Directions for this task:
Transcribe the data below verbatim from the line with "A: The lattice parameter along the a axis is 4.077" to the line with "Task: estimate the PBEsol result for Pt$_8$Bi$_2$Te". Include both of those lines.

Exercise inputs:
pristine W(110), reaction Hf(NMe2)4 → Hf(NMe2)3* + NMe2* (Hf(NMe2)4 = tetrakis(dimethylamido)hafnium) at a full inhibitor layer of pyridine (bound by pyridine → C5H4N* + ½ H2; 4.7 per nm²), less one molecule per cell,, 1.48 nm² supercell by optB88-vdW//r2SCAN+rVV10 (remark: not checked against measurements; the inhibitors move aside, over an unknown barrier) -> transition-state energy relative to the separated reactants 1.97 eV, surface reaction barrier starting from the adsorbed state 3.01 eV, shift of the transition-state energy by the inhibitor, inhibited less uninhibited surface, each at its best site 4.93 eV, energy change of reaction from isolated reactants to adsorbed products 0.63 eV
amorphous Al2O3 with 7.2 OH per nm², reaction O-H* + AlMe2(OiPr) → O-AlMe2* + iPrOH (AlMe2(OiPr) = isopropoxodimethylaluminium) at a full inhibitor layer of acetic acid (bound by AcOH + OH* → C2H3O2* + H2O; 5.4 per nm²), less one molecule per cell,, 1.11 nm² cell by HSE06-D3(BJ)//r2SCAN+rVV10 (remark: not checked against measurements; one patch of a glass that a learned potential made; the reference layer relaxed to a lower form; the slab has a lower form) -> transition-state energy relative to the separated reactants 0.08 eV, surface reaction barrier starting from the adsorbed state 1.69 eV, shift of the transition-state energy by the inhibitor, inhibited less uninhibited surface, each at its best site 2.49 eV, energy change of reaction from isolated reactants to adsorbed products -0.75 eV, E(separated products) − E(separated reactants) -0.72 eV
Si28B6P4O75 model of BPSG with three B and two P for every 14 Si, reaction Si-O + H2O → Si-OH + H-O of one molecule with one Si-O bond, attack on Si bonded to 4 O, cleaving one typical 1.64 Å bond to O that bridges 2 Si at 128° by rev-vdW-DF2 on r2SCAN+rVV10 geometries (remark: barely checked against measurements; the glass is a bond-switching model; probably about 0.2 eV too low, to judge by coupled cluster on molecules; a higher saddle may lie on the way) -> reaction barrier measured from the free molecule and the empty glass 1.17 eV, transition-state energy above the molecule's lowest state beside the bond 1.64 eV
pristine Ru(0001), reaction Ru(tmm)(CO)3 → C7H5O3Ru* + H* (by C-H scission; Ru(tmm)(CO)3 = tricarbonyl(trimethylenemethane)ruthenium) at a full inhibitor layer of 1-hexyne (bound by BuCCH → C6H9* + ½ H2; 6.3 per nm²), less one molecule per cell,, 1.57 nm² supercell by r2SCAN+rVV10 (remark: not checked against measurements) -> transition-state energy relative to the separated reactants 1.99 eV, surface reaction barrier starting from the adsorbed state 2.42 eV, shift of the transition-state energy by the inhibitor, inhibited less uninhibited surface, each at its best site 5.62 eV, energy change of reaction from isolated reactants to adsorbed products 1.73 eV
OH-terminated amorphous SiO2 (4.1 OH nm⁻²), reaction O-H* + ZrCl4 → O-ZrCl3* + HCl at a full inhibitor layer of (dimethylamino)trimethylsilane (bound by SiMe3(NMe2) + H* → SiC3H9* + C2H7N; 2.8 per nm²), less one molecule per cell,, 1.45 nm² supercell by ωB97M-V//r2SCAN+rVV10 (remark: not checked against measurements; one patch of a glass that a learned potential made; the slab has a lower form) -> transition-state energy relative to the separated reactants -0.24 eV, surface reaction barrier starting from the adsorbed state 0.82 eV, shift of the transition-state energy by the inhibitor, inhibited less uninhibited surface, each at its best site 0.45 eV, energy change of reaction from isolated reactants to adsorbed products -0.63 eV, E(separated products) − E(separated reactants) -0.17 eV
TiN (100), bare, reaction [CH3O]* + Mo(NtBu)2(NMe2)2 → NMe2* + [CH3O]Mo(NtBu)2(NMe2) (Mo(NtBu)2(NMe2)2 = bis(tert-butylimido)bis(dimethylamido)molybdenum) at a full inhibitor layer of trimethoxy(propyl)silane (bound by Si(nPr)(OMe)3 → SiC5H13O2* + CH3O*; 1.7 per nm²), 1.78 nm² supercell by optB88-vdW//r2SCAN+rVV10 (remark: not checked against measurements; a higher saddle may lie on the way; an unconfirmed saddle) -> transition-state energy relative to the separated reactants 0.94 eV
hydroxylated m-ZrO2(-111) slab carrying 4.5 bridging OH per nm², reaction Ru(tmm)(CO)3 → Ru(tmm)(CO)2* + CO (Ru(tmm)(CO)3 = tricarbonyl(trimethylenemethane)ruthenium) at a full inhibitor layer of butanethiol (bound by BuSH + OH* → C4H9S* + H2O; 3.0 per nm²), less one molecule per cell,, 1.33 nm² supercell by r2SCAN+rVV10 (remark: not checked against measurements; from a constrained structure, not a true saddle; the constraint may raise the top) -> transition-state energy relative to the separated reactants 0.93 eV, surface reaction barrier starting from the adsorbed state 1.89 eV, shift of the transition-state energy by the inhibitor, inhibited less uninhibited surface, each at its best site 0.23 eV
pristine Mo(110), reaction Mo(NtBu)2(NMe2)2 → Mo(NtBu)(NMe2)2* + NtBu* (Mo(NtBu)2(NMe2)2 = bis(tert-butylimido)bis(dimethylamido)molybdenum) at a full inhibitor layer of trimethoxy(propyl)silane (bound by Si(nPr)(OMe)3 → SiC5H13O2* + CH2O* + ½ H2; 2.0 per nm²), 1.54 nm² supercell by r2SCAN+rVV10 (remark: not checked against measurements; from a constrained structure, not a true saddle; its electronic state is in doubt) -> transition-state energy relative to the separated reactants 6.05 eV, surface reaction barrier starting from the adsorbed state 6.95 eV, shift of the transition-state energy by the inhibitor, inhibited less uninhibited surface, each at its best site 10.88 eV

---

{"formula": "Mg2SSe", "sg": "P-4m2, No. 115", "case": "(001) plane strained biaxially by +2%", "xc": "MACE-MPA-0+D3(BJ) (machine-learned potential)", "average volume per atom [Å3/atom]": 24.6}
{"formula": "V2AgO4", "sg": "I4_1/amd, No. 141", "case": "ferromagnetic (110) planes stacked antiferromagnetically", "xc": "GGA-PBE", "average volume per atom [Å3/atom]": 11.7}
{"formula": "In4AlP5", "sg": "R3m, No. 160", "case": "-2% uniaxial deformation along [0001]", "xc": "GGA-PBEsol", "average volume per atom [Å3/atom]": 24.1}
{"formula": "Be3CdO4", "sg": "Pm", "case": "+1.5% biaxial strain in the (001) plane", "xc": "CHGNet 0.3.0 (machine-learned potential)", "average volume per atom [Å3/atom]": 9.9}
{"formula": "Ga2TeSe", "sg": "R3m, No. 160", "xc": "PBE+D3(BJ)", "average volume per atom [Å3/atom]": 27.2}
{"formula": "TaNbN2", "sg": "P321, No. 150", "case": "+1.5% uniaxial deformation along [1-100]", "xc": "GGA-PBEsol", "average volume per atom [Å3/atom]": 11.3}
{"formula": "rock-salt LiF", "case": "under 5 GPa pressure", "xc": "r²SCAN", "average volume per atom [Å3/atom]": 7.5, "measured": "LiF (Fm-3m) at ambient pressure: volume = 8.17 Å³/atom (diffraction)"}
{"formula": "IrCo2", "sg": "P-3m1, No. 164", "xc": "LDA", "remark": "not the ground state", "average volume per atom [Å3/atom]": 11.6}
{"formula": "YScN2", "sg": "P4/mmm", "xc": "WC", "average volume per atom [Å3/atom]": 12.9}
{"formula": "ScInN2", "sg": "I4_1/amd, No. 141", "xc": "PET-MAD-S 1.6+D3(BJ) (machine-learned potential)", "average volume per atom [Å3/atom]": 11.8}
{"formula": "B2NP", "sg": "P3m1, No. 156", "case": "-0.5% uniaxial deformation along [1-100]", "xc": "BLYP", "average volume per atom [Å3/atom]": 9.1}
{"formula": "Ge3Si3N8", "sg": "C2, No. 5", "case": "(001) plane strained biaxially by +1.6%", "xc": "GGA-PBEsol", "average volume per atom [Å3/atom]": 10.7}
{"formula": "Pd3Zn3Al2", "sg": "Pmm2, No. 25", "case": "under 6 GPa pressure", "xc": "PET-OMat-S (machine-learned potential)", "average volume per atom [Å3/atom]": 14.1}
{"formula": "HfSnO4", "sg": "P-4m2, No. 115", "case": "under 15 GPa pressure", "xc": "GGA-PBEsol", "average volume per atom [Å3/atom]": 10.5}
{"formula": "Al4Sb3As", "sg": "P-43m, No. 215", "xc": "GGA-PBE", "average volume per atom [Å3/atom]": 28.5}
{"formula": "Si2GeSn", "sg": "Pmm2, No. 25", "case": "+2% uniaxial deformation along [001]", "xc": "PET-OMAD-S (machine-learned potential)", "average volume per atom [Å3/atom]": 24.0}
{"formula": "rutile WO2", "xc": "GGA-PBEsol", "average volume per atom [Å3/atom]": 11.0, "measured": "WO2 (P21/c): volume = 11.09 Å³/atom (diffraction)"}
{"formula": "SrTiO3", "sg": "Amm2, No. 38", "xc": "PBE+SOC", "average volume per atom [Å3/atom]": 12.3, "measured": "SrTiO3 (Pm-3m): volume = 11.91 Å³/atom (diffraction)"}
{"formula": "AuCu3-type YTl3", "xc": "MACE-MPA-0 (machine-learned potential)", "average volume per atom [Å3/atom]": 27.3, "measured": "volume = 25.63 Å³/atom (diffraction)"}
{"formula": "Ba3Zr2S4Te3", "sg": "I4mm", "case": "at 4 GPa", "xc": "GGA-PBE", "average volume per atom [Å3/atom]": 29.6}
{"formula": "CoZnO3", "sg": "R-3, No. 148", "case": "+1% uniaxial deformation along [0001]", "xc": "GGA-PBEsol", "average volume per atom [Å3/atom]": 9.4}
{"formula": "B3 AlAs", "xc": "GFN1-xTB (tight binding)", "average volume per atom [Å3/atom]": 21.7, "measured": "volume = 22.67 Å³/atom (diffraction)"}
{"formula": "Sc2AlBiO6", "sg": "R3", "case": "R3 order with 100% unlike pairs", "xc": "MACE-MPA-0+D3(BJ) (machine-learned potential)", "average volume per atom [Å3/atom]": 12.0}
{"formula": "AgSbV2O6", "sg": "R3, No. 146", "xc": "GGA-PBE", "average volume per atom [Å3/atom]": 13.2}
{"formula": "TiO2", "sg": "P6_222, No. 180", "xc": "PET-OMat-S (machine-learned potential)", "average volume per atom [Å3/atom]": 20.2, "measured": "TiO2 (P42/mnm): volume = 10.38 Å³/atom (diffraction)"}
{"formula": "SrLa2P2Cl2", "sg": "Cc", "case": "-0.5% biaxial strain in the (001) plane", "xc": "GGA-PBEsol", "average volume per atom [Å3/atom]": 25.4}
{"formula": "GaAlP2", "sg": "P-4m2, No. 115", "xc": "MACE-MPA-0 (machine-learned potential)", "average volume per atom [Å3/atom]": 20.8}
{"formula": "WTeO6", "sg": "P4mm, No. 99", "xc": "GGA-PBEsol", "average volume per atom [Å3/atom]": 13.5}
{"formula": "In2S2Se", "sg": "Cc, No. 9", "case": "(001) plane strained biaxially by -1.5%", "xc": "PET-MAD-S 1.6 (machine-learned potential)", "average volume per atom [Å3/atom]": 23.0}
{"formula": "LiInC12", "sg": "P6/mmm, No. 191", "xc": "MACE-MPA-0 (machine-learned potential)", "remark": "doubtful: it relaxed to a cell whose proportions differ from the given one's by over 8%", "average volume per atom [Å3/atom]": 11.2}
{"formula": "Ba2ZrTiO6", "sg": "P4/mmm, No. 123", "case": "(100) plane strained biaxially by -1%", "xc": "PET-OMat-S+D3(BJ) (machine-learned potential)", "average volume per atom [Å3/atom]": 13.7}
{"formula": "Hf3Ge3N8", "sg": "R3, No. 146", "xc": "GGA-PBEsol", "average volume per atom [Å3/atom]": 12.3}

...

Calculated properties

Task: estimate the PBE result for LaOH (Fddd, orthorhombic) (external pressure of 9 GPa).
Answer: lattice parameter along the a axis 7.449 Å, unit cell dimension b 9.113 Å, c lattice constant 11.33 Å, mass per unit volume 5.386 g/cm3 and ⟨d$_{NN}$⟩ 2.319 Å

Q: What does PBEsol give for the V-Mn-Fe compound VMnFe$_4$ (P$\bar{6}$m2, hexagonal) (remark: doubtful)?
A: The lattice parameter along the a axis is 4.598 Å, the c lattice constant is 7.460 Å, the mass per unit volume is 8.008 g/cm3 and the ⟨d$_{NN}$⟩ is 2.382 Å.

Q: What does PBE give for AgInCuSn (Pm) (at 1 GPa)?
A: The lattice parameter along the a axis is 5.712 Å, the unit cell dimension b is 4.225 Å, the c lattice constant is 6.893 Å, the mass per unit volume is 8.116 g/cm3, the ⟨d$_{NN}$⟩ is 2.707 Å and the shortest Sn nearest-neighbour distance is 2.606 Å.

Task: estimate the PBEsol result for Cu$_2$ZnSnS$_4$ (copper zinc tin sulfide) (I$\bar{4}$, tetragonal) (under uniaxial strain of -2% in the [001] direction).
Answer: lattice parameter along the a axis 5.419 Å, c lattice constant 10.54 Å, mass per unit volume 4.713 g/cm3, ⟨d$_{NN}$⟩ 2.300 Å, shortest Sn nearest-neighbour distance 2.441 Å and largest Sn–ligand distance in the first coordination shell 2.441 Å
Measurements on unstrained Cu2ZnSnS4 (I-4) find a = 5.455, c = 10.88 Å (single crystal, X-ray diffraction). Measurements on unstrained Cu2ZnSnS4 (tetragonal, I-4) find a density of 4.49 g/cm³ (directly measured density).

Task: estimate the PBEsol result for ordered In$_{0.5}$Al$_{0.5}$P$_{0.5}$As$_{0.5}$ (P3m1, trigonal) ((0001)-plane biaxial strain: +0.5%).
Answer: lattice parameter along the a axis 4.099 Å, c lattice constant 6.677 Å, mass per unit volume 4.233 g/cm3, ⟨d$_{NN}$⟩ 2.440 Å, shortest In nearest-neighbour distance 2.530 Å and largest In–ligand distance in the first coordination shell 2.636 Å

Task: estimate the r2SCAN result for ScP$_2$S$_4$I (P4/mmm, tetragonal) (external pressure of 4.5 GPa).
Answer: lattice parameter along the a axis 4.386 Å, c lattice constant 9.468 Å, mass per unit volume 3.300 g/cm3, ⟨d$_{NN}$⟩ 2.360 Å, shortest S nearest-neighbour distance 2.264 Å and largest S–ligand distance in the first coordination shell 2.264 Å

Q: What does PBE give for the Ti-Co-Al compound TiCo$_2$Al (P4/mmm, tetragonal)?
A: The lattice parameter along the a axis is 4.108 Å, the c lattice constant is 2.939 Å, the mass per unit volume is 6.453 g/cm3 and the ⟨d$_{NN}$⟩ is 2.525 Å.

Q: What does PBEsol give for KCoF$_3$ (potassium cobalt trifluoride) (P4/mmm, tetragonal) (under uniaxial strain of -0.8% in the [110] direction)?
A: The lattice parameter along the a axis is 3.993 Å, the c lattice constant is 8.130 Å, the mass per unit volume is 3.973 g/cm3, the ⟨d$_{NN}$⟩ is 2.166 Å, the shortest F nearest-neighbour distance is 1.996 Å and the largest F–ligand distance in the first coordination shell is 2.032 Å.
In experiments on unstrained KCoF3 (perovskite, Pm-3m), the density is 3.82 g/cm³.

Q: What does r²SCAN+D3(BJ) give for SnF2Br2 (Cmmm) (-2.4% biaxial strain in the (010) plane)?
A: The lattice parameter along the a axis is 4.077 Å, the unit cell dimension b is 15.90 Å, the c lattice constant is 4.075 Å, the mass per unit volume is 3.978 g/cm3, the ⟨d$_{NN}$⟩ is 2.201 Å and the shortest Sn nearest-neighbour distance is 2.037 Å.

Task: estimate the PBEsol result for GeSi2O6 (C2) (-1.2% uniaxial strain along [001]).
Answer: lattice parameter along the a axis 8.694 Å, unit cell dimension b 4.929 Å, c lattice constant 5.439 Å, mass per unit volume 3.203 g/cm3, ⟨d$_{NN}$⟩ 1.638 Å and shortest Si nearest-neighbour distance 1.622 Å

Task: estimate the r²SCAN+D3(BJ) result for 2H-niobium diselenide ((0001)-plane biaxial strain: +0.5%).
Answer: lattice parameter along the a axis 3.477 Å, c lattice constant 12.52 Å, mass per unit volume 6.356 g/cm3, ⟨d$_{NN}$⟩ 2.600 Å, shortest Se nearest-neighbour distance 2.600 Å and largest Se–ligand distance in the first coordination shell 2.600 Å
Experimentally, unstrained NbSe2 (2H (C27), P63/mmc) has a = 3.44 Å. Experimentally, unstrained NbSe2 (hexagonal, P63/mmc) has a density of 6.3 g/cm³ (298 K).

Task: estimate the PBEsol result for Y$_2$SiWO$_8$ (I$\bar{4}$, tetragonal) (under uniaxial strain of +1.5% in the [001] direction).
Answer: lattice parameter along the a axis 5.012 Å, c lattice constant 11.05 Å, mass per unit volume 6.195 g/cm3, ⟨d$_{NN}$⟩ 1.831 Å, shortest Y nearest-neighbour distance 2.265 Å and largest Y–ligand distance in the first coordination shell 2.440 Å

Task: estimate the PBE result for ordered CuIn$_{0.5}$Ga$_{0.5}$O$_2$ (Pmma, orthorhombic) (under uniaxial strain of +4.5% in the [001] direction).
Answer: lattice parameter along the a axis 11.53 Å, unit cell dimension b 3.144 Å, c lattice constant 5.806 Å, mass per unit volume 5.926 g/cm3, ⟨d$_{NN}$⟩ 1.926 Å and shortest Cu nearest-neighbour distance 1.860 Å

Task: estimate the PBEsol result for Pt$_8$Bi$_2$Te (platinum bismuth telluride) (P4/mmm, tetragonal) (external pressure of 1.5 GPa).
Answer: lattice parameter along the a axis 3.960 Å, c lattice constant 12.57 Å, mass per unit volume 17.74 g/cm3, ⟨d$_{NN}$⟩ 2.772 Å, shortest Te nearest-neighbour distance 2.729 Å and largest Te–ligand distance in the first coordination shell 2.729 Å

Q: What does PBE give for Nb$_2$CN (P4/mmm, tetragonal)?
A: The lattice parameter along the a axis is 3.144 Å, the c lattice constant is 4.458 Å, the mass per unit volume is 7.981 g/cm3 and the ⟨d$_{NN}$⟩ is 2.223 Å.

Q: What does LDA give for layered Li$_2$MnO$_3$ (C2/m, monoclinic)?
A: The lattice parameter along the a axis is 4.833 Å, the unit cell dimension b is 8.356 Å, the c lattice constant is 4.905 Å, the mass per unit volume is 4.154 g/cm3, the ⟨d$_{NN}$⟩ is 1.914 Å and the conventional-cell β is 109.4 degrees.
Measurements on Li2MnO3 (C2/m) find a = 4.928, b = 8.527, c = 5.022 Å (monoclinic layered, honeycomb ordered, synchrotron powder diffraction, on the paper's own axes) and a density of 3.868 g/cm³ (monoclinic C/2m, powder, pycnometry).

Solution to this exercise:
A: The lattice parameter along the a axis is 4.077 Å, the unit cell dimension b is 15.90 Å, the c lattice constant is 4.075 Å, the mass per unit volume is 3.978 g/cm3, the ⟨d$_{NN}$⟩ is 2.201 Å and the shortest Sn nearest-neighbour distance is 2.037 Å.

Task: estimate the PBEsol result for GeSi2O6 (C2) (-1.2% uniaxial strain along [001]).
Answer: lattice parameter along the a axis 8.694 Å, unit cell dimension b 4.929 Å, c lattice constant 5.439 Å, mass per unit volume 3.203 g/cm3, ⟨d$_{NN}$⟩ 1.638 Å and shortest Si nearest-neighbour distance 1.622 Å

Task: estimate the r²SCAN+D3(BJ) result for 2H-niobium diselenide ((0001)-plane biaxial strain: +0.5%).
Answer: lattice parameter along the a axis 3.477 Å, c lattice constant 12.52 Å, mass per unit volume 6.356 g/cm3, ⟨d$_{NN}$⟩ 2.600 Å, shortest Se nearest-neighbour distance 2.600 Å and largest Se–ligand distance in the first coordination shell 2.600 Å
Experimentally, unstrained NbSe2 (2H (C27), P63/mmc) has a = 3.44 Å. Experimentally, unstrained NbSe2 (hexagonal, P63/mmc) has a density of 6.3 g/cm³ (298 K).

Task: estimate the PBEsol result for Y$_2$SiWO$_8$ (I$\bar{4}$, tetragonal) (under uniaxial strain of +1.5% in the [001] direction).
Answer: lattice parameter along the a axis 5.012 Å, c lattice constant 11.05 Å, mass per unit volume 6.195 g/cm3, ⟨d$_{NN}$⟩ 1.831 Å, shortest Y nearest-neighbour distance 2.265 Å and largest Y–ligand distance in the first coordination shell 2.440 Å

Task: estimate the PBE result for ordered CuIn$_{0.5}$Ga$_{0.5}$O$_2$ (Pmma, orthorhombic) (under uniaxial strain of +4.5% in the [001] direction).
Answer: lattice parameter along the a axis 11.53 Å, unit cell dimension b 3.144 Å, c lattice constant 5.806 Å, mass per unit volume 5.926 g/cm3, ⟨d$_{NN}$⟩ 1.926 Å and shortest Cu nearest-neighbour distance 1.860 Å

Task: estimate the PBEsol result for Pt$_8$Bi$_2$Te (platinum bismuth telluride) (P4/mmm, tetragonal) (external pressure of 1.5 GPa).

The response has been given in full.